They want me there on April 29th and would release me on August 11. That's in about 20 days, for those of you fluent in calendar. The internship will cost me nothing, with the exception of $925.00 for housing and the inability to make money for 3 months. By my shoddy-like calculations, living on a budget of $40/wk (some weeks more, some weeks less), I would emerge with approximately $500.00, assuming I have to swallow May's rent and utilities, which I probs do. The good news on the money front is that my parents have offered to pay for housing, so I definitely can't ask them for help with the May rent. As for June and July, I have a pending pending offer from Emily Peters' brother, and that may work out, depending on a number of things.

April 29th!!

I don't know though. That's how this business is. And if I can't handle the heat, I'd better get out of the kitchen. Into ... what other kitchen I don't know. Lately I've been deluding myself with the fact that I should make myself pick some art form that allows for steady, one-place work until success finally hits big some day. Ha. Although I've been unsure about careers before, I'm pretty sure that the fact that I like to read novels does not make me a novelist.
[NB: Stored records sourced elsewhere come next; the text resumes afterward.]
DFT results

Crystal	Symmetry	Case	Method	Remark	Result
CaIn<sub>2</sub>Pb	P4/mmm	-	WC	-	electronic DOS in a window of about ±0.2 eV centered on the Fermi energy 0.453 states/eV per atom; average band velocity magnitude at E<sub>F</sub> 7.779 10⁵ m/s; G<sub>Hill</sub> 17.63 GPa; Young's modulus (Voigt–Reuss–Hill average) 46.37 GPa; elastic stiffness coefficient c<sub>11</sub> 62.00 GPa; elastic stiffness coefficient c<sub>12</sub> 33.13 GPa
Ag<sub>2</sub>PdO<sub>2</sub>	Immm	+2% biaxial strain in the (010) plane, other dimensions held	r²SCAN+rVV10	-	energy relative to the unstrained structure 6.985 meV per atom; mean in-plane stress (negative in compression) 4.171 GPa
CaScSb2	I4/mmm	+2.4% biaxial strain in the (001) plane	r²SCAN+rVV10	-	volume 29.0 Å^3/atom
Zn<sub>4</sub>SiGe<sub>3</sub>As<sub>8</sub>	C2	-	PBEsol	-	heat of formation -0.10 eV/atom
W<sub>3</sub>N	P6<sub>3</sub>22	at 6 GPa	PBEsol	-	volume 12.9 Å^3/atom
Tl<sub>2</sub>Te (thallium(I) telluride)	P-3m1	+1.5% biaxial strain in the (0001) plane	WC	doubtful: the gap is so narrow that the bands may be crossed or inverted	computed bandgap energy 0.07 eV
LiHTe	Pmc2<sub>1</sub>	-	r2SCAN	-	volume 23.5 Å^3/atom
bcc rhodium	-	-	r²SCAN+SOC	doubtful	electronic DOS in a window of about ±0.2 eV centered on the Fermi energy 1.533 states/eV per atom; max. atomic spin moment m<sub>s</sub> 0.768 Bohr magnetons
Sr<sub>2</sub>SI<sub>2</sub>	P-3m1	-	rev-vdW-DF2	-	computed bandgap energy 2.79 eV
Fe<sub>3</sub>Ir<sub>8</sub>	C2/m	+1.12% shear strain between [001] and [010]	PBEsol	-	magnetic moment 0.63 μ_B/atom
Ga<sub>3</sub>BN<sub>3</sub>As	Cm	at 9 GPa	r2SCAN	-	lattice constant a 11.98 Å; unit-cell parameter b 3.106 Å; c-axis lattice parameter 5.644 Å; mass per unit volume 5.984 g cm⁻³; mean distance to the closest neighbouring atom 1.813 Å; average As-site bond length (first coordination sphere) 2.008 Å
NaLi<sub>2</sub>CrO<sub>4</sub>	I-42m	at 10 GPa	r2SCAN	-	volume 9.6 Å^3/atom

Computed values

When Co2Pt3 (I4/mmm) is calculated with PBEsol, the electron-phonon resistivity at 300 K is 4 μΩ·cm. We ran r2SCAN on cubic elpasolite cesium sodium yttrium fluoride and found that its vib. free energy (50 K) is 34 meV per atom, its vib. free energy (100 K) is 29 meV per atom, its vib. free energy (200 K) is 9 meV per atom, its vib. free energy (298 K) is -21 meV per atom, its vib. free energy (600 K) is -157 meV per atom and its vib. free energy (1000 K) is -396 meV per atom.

Computed values

According to optB88-vdW//r2SCAN+rVV10, the reaction benzotriazole → C6H5N3* (with its ring open) on Ru(0001) (clean surface) (1.01 nm² of surface per supercell) (remark: not checked against measurements) has an annealed-surface reaction energy, separated reactants to adsorbed products of -3.76 eV.
At the r2SCAN+rVV10 level, HNMe2 adsorbed on hydroxylated hexagonal La2O3(0001), with 10.0 OH per nm² (molecularly adsorbed at 0.83 per nm²) (remark: one of several forms of this termination; the surface is metastable, as it has a lower form; a bond of the surface opens) shows a surface distortion energy of 0.19 eV, an adsorbate contribution to the deformation energy of 0.02 eV, an interaction energy between the deformed adsorbate and the deformed surface of -1.06 eV and a nonlocal correlation contribution to the adsorption energy (dispersion) of -0.32 eV.
According to HSE06 on r2SCAN geometries, an O atom (bonded to 2 In and 1 Zn; 3.90 Å from the defect) at interstitial H (charge -1; as a hydroxyl; nearest metals In at 2.5 Å, Zn at 2.6 Å, In at 2.7 Å, In at 2.9 Å and In at 2.9 Å) in amorphous indium zinc oxide with an atomic In:Zn ratio of 2:1 (remark: such values missed their lab check; a learned potential made the glass; it may ionize in a larger cell; metals trap two of the electrons, and in HSE06 such forms are almost never as stable as charge +1; includes a lasting rearrangement of the glass) has a ¹⁷O quadrupolar coupling constant C_Q of 5.63 MHz.
According to B2GP-PLYP-D3(BJ)//ωB97X-D3(BJ), the gas-phase dissociative ionization e⁻ + Zn(OMe)2 → Zn(OMe) + OCH3⁺ (rearranged) + 2 e⁻ (remark: not checked against measurements) has a thermochemical threshold at 0 K of 10.71 eV.
According to r2SCAN-D4//ωB97X-D3(BJ), the gas-phase dissociative electron attachment e⁻ + ZrF4(NCMe) → ZrF3(NCMe) + F⁻ (NCMe: acetonitrile) (remark: not checked against measurements) has a thermochemical threshold at 0 K of 3.38 eV.
At the RPBE level, a lone Cu adatom on an Bi-doped Cu(111) surface (1/4 of top-layer sites substituted) (remark: not checked against measurements; the added element's arrangement is assumed) shows a surface migration energy by the hopping mechanism, easiest direction of 0.349 eV and an activation energy for adatom exchange with a surface atom of 0.605 eV.
According to HSE06 on r2SCAN geometries, an In atom (bonded to 6 O at 2.12 to 2.48 Å) in amorphous In-Ga-Zn-O (In:Ga:Zn = 2:2:1) (pristine structure from quench run 5) (remark: such values missed their lab check, which had only other elements; a learned potential made the glass) has a QCC C_Q for In-115 of -201 MHz.
According to PBE0-D3(BJ)//ωB97X-D3(BJ), the gas-phase electron-impact dissociative ionization e + MoOF → MoF⁺ + O + 2e (remark: not checked against measurements) has a thermochemical threshold at 0 K of 14.27 eV.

DFT results

With PBE+U, we obtain for CoBiBa2O6 (I4/mmm) a density of 7.23 g cm⁻³.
Computed values

YTaO4 in Cmmm / optB88-vdW / volume: 13.4 Å³ per atom [expt.: YTaO4 (P2/c): volume 12.22 Å³/atom (diffraction)]
Cs2Ca2Cl3Br3 in Pmm2 / PET-MAD-S 1.6+D3(BJ) (machine-learned potential) (remark: without LO-TO splitting) / highest zone-center phonon frequency: 278 cm⁻¹
Co2Al3 in R-3m, no. 166 / DFT-PBEsol / formation energy: -0.23 eV per atom
CsCl-type TlBr in Pm-3m / DFT-HSE06 / theoretical band gap: 2.72 eV [expt.: band gap 2.68 eV (CsCl type, indirect)]
Ga3Al3NSb5 in P3m1, no. 156 / HSEsol / theoretical band gap: 0.00 eV
rock-salt ZrP / DFT-PBEsol / volume: 17.9 Å³ per atom [expt.: volume 18.30 Å³/atom (diffraction)]
Mg2TlInH6 in P4/mmm, +3.6% biaxial strain in the (100) plane, other dimensions held / DFT-PBE / mean distance to the nearest neighbour: 2.212 Å / shortest distance from In to its first shell of neighbours: 2.874 Å / longest distance from In to its first shell of neighbours: 2.926 Å
α-MgH2 in P42/mnm, no. 136 / PBE0@PBE / theoretical smallest direct gap: 6.521 eV
TaWMo2P4 in Amm2, no. 38 / DFT-r2SCAN / formation energy: -0.70 eV per atom
Mo6Al7 in R-3m, no. 166, [11-20] axis strained uniaxially by +0.8% / DFT-PBEsol / volume: 14.7 Å³ per atom
ordered GaSe0.75S0.25 in P3m1, no. 156, [1-100] axis strained uniaxially by +2% / PBE+D3(BJ) / mean electron effective mass: 0.12 electron masses
SnSc2Te4, nanosheet / DFT-r2SCAN / ionization potential: 5.33 eV
ZnS in P3m1, no. 156, [0001] axis strained uniaxially by -3.6% / DFT-PBEsol / mean electron effective mass: 0.17 electron masses [expt.: unstrained ZnS (hexagonal (C6v)): electron mass 0.28 m_e (single crystal)]
Ta2MoCo9 in R3m, no. 160 / WC (remark: doubtful: it includes the strain energy of another functional's geometry) / formation energy: -0.21 eV per atom
ordered SrZr0.5Ti0.5O3 in Amm2, no. 38, under 6 GPa pressure / SevenNet-l3i5+D3(BJ) (machine-learned potential) / volume: 13.0 Å³ per atom
dolomite-type CaB2SnO6, under 3 GPa pressure / PBE0@PBE / theoretical band gap: 6.77 eV
ordered Hf0.25Zr0.75O2 in P1, no. 1 / PBE0@PBE / theoretical smallest direct gap: 6.401 eV
Ga2PN in P-4m2, no. 115 / DFT-PBE / volume: 15.8 Å³ per atom
zinc-blende ScN in F-43m, no. 216 / PET-MAD-S 1.6 (machine-learned potential) / volume: 14.4 Å³ per atom [expt.: ScN (Fm-3m): volume 11.39 Å³/atom (diffraction)]
ordered InP0.4As0.6 in R3m, no. 160 / PET-OMAD-S (machine-learned potential) / volume: 27.1 Å³ per atom
GeNb3C3Sn in Pm / PET-MAD-S 1.6 (machine-learned potential) / bulk modulus: 103 GPa
orthorhombic MgSiN2 in Pna21, no. 33, biaxially strained by -1.2% in the (010) plane / PBE+D3(BJ) / energy relative to the unstrained cell: 2.718 meV/atom / mean in-plane stress, positive in tension: -3.229 GPa
Sn2NO in R-3m, no. 166 / SevenNet-0 (machine-learned potential) / lowest optical phonon at the zone centre (negative if imaginary): -216.3 cm⁻¹
Ti3Mo3Ge5 in Cm, no. 8 / DFT (LDA) / formation energy: -0.01 eV per atom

Reality is that I want to be a professor with a Doing focus. I could go to grad school for dramaturgy or whatever and teach history for the rest of my life, but I think I would start to question, in about 8 years of it, why exactly I was spending my life with all this Stuff if not to profit from it artistically myself. And I guess that's a good sign that Lifestyle only takes on so far, and that I shouldn't be afraid of the slightly tenuous first five years of this lifestyle, because I think ... I think I know ... that it will lead to what I want out of life.

I still plan on using NJ Shakes, as lovely as it is, as leverage for urging Williamstown to get its ass into gear, so that could be exciting too. That starts on June 12, and it's in the Berkshires, and it's $500 cheaper, so I could just die ....

So it will be an exciting week, but not as exciting as the next one, if it turns out that I'm quitting my job, cleaning out my room, and heading to New Jersey.

In other news, I was so very happy to hear about the results of the drama honors day awards:
Newman: Drew Schad and James Miller for Godot
Woodward: Cait for 3 Days (yay!!)
James E. Michael Playwrighting: Knud, who's play combined structure and imagination in a very advanced way.
Ashford: Marielle Ebersole, without whom Turgeon basically wouldn't have been able to finish up his last show at Kenyon.

All in all excellent, almost Fair-based choices, which never happens. Bravi. :)

Thursday, April 3, 2008

Non-earth shattering revelations that everyone and their mother comes to.

My parents are moving out of my childhood abode in Medfield to pursue more urban pastures in JP. Coincidentally, their new condo is on the same street as the one on which Margaret's mother currently resides. This really produced few emotions in me, to be honest, other than being glad for my parents since they hate the suburbs, and a slight tinge of sadness that there would no longer be somewhere that I could go to sort of escape my current life and retreat back 12 years into my former self.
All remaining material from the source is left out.